ACTION ITEM: According to the supplied passage on the procedural history of a lawsuit, how many witnesses testified at the trial on the merits that was consolidated with the preliminary injunction hearing?

SUPPLIED PASSAGE:
II. Procedural History
On May 31, 1985, plaintiffs appealed the APD approval to the Interior Board of
Land Appeals (IBLA). On June 3, 1985, before IBLA rendered its decision, plaintiffs filed this action requesting an injunction prohibiting oil exploration and drilling at the North Fork Well and all future sites until the Government complied with NEPA by preparing an adequate EIS. They also challenged for the first time the underlying 1982 lease issuance and requested a declaratory judgment stating "that the issuance of a lease which may be used to drill for oil and establish a wildcat well on National Forest Service Lands constitutes a major federal action which significantly affects the quality of the human environment, and thereby requires the preparation of an EIS." Complaint, record, vol. 1, at 10. They also prayed for an order "requiring defendants to withdraw their approval on any leases or permits previously given pending their compliance with the provisions and requirements of NEPA." Id. at 11.
Thereafter, plaintiffs filed an application for a temporary restraining order and for a preliminary injunction. The district court denied the TRO after an evidentiary hearing. With the consent of all parties, the court consolidated the preliminary injunction hearing with the trial on the merits, at which eleven witnesses testified. At the conclusion of the proceedings, the court orally denied the preliminary injunction and dismissed plaintiffs' complaint with prejudice. A written opinion was issued shortly thereafter. See Park County Resource Council, Inc. v. United States Dep't of Agric., 613 F.Supp. 1182 (D.Wyo.1985).

RECORDED DATA:
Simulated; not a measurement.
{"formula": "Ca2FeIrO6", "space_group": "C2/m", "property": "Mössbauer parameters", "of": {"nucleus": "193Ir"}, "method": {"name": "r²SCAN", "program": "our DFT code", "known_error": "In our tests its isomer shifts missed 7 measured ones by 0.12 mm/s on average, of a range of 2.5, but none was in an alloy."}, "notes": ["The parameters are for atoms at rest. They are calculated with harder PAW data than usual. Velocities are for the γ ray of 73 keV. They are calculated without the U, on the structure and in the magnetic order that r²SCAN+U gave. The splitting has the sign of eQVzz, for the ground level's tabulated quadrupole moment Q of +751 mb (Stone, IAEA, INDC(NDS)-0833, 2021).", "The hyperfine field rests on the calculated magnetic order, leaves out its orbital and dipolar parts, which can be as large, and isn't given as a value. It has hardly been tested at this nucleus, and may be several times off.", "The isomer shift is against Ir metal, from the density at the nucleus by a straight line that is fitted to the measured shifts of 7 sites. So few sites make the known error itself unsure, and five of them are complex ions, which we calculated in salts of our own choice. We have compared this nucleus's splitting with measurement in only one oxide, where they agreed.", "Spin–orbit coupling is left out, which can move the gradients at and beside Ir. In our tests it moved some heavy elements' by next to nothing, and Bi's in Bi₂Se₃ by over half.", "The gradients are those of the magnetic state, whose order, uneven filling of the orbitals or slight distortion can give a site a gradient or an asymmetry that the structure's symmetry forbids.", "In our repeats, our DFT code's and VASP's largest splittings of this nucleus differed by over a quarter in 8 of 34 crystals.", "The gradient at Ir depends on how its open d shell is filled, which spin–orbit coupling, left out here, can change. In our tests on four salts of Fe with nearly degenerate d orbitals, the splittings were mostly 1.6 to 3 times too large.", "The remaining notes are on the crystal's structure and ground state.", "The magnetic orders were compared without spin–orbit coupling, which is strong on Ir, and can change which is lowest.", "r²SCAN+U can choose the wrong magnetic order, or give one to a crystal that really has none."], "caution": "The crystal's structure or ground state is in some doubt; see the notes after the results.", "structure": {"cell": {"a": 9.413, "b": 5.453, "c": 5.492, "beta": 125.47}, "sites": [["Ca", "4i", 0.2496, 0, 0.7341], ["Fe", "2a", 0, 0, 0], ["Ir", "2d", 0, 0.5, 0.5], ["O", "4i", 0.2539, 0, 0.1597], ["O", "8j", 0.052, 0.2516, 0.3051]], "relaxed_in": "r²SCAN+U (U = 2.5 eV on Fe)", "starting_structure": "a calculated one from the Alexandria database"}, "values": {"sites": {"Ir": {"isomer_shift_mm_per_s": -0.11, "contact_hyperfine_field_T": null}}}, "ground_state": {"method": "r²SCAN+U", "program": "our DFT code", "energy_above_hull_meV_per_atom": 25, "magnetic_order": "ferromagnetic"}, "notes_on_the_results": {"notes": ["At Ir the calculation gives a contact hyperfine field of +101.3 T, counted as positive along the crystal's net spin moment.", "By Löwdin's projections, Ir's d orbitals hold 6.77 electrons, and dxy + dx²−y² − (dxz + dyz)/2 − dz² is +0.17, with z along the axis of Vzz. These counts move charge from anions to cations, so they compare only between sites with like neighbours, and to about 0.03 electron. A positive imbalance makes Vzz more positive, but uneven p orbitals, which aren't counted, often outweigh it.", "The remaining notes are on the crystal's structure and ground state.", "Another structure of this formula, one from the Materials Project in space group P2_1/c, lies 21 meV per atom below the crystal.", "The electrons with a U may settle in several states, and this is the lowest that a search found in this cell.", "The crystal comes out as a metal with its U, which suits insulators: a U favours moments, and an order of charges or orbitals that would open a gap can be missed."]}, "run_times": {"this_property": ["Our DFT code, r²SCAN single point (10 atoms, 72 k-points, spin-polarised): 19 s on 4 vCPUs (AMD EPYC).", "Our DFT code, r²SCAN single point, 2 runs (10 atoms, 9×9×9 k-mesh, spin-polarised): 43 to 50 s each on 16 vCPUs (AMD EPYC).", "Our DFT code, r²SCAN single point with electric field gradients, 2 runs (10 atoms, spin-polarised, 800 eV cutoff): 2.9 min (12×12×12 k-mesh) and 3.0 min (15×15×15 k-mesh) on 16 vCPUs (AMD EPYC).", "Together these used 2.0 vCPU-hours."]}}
--
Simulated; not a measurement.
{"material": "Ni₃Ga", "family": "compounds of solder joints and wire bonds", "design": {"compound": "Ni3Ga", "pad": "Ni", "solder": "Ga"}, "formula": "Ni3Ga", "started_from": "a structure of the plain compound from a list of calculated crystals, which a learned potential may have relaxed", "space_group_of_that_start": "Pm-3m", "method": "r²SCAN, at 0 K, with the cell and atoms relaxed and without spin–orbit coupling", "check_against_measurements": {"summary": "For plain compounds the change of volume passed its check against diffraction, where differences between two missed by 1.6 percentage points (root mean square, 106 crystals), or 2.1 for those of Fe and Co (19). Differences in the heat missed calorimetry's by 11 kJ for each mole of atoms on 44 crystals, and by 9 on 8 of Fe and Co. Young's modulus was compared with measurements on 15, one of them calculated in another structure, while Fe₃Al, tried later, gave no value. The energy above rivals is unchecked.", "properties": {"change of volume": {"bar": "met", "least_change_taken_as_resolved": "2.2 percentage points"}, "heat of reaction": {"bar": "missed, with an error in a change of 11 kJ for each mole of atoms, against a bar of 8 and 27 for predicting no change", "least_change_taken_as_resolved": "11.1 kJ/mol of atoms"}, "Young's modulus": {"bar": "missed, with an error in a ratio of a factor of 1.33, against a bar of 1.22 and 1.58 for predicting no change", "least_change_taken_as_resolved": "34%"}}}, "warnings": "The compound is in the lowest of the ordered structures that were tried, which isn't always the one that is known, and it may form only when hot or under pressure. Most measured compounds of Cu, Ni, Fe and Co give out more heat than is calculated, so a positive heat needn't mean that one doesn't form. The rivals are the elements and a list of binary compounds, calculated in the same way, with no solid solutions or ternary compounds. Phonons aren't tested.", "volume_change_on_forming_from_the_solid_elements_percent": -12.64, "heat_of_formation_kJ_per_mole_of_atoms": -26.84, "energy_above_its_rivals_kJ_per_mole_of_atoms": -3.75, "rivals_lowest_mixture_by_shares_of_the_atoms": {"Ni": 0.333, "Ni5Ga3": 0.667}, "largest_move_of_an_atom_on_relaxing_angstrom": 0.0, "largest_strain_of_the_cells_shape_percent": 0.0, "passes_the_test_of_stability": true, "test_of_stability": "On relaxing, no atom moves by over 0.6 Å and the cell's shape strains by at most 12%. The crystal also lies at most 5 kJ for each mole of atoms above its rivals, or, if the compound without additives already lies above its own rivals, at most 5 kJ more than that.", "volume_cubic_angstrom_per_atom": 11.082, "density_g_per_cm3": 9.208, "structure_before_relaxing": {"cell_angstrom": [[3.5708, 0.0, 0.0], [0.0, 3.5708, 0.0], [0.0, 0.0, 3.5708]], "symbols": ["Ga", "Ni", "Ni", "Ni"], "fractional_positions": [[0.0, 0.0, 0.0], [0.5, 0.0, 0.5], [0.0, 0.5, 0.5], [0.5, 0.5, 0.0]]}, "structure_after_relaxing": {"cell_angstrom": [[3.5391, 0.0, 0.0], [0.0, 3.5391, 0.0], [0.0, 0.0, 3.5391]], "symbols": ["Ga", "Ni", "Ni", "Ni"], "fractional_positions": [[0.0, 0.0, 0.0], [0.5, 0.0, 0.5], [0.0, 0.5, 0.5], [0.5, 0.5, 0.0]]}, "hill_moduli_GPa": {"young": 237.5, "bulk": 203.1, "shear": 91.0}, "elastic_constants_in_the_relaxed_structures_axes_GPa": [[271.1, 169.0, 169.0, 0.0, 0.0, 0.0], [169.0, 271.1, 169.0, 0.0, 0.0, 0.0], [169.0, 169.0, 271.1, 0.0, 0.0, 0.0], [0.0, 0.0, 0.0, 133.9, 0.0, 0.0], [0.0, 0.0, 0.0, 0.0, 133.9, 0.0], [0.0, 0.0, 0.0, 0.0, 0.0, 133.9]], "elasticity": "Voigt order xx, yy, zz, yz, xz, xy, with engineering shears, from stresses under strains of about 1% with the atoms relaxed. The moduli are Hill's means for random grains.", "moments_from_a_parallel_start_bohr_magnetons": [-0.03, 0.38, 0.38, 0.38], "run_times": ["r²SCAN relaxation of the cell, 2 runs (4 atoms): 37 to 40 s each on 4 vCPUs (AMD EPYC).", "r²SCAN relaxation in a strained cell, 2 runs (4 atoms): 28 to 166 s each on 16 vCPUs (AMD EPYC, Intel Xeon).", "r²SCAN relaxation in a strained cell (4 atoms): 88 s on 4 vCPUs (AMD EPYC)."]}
---
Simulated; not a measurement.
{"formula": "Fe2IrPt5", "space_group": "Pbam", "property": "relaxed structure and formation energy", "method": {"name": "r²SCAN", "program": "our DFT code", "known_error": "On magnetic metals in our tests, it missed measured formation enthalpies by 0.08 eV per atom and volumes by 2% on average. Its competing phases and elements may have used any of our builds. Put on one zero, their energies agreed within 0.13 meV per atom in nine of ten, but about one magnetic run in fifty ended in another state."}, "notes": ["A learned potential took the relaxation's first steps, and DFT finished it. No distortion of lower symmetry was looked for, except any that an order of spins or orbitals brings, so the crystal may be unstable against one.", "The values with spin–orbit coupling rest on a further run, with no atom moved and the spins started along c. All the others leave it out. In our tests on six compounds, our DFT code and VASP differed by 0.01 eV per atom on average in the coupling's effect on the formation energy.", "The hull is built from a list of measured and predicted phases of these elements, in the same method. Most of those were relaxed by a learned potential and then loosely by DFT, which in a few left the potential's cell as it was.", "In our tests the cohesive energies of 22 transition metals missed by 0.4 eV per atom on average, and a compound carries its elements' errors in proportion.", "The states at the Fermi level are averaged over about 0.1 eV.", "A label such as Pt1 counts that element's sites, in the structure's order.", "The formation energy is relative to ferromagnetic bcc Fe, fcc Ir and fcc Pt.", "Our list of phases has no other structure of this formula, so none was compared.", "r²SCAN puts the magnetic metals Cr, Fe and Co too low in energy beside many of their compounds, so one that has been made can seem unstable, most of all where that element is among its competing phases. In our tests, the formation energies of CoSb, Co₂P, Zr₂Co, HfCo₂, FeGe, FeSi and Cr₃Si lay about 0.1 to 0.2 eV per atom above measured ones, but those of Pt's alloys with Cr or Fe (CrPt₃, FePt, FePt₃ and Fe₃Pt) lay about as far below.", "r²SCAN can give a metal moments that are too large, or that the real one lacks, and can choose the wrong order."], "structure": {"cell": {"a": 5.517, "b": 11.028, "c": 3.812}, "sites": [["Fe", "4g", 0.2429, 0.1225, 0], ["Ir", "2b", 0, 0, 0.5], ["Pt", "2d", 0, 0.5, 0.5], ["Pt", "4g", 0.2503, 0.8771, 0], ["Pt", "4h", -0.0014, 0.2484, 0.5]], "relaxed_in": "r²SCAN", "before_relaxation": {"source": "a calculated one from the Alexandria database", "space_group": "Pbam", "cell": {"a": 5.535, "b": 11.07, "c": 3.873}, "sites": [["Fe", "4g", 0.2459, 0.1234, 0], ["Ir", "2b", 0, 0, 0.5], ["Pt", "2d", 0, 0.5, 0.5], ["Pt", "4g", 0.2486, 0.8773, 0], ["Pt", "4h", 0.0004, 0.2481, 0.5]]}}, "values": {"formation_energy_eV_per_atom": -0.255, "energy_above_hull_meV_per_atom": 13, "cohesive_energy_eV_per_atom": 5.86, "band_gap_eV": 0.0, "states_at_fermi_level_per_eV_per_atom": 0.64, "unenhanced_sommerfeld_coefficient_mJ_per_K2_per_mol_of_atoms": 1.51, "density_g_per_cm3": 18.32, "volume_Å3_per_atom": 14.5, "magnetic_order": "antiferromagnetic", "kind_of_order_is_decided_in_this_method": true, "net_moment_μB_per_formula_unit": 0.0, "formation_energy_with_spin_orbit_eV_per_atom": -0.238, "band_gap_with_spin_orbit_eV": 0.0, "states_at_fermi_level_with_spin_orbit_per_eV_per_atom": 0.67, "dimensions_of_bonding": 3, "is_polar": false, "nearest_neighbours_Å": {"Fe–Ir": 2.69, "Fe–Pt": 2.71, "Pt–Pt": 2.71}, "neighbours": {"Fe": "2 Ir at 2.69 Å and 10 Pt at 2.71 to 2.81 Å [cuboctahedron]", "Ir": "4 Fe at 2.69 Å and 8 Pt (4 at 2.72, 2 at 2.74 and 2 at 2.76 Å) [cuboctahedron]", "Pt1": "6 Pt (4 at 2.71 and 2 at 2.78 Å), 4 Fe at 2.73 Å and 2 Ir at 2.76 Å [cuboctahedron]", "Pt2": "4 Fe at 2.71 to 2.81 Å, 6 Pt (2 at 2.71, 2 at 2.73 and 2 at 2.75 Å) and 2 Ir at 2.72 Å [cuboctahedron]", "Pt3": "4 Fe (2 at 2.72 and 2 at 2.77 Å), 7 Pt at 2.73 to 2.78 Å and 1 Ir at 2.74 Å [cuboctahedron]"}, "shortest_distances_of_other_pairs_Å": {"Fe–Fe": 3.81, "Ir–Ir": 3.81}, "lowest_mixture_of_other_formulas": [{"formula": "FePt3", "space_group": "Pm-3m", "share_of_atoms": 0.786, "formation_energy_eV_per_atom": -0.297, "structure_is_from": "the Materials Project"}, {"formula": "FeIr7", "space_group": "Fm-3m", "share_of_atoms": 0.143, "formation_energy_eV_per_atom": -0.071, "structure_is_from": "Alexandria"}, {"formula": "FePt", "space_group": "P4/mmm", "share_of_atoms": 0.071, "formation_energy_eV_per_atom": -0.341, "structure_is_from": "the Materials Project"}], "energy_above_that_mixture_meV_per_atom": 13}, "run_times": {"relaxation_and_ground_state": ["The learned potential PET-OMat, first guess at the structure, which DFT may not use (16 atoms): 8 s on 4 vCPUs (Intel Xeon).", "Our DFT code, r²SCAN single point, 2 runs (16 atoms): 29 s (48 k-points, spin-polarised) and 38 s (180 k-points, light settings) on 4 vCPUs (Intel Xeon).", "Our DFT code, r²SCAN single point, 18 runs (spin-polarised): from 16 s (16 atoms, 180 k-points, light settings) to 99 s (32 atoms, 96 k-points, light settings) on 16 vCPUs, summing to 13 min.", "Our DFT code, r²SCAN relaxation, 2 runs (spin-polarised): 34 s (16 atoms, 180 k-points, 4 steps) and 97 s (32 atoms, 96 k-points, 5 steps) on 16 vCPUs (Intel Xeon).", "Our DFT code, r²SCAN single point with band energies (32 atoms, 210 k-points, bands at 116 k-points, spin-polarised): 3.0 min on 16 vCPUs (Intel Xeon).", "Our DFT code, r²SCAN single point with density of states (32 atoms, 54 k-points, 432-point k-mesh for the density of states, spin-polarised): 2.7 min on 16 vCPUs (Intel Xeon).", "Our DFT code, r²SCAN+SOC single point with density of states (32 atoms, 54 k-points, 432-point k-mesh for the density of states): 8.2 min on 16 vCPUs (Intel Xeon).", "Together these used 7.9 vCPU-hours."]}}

RESULT OF THE EXERCISE: Eleven witnesses testified.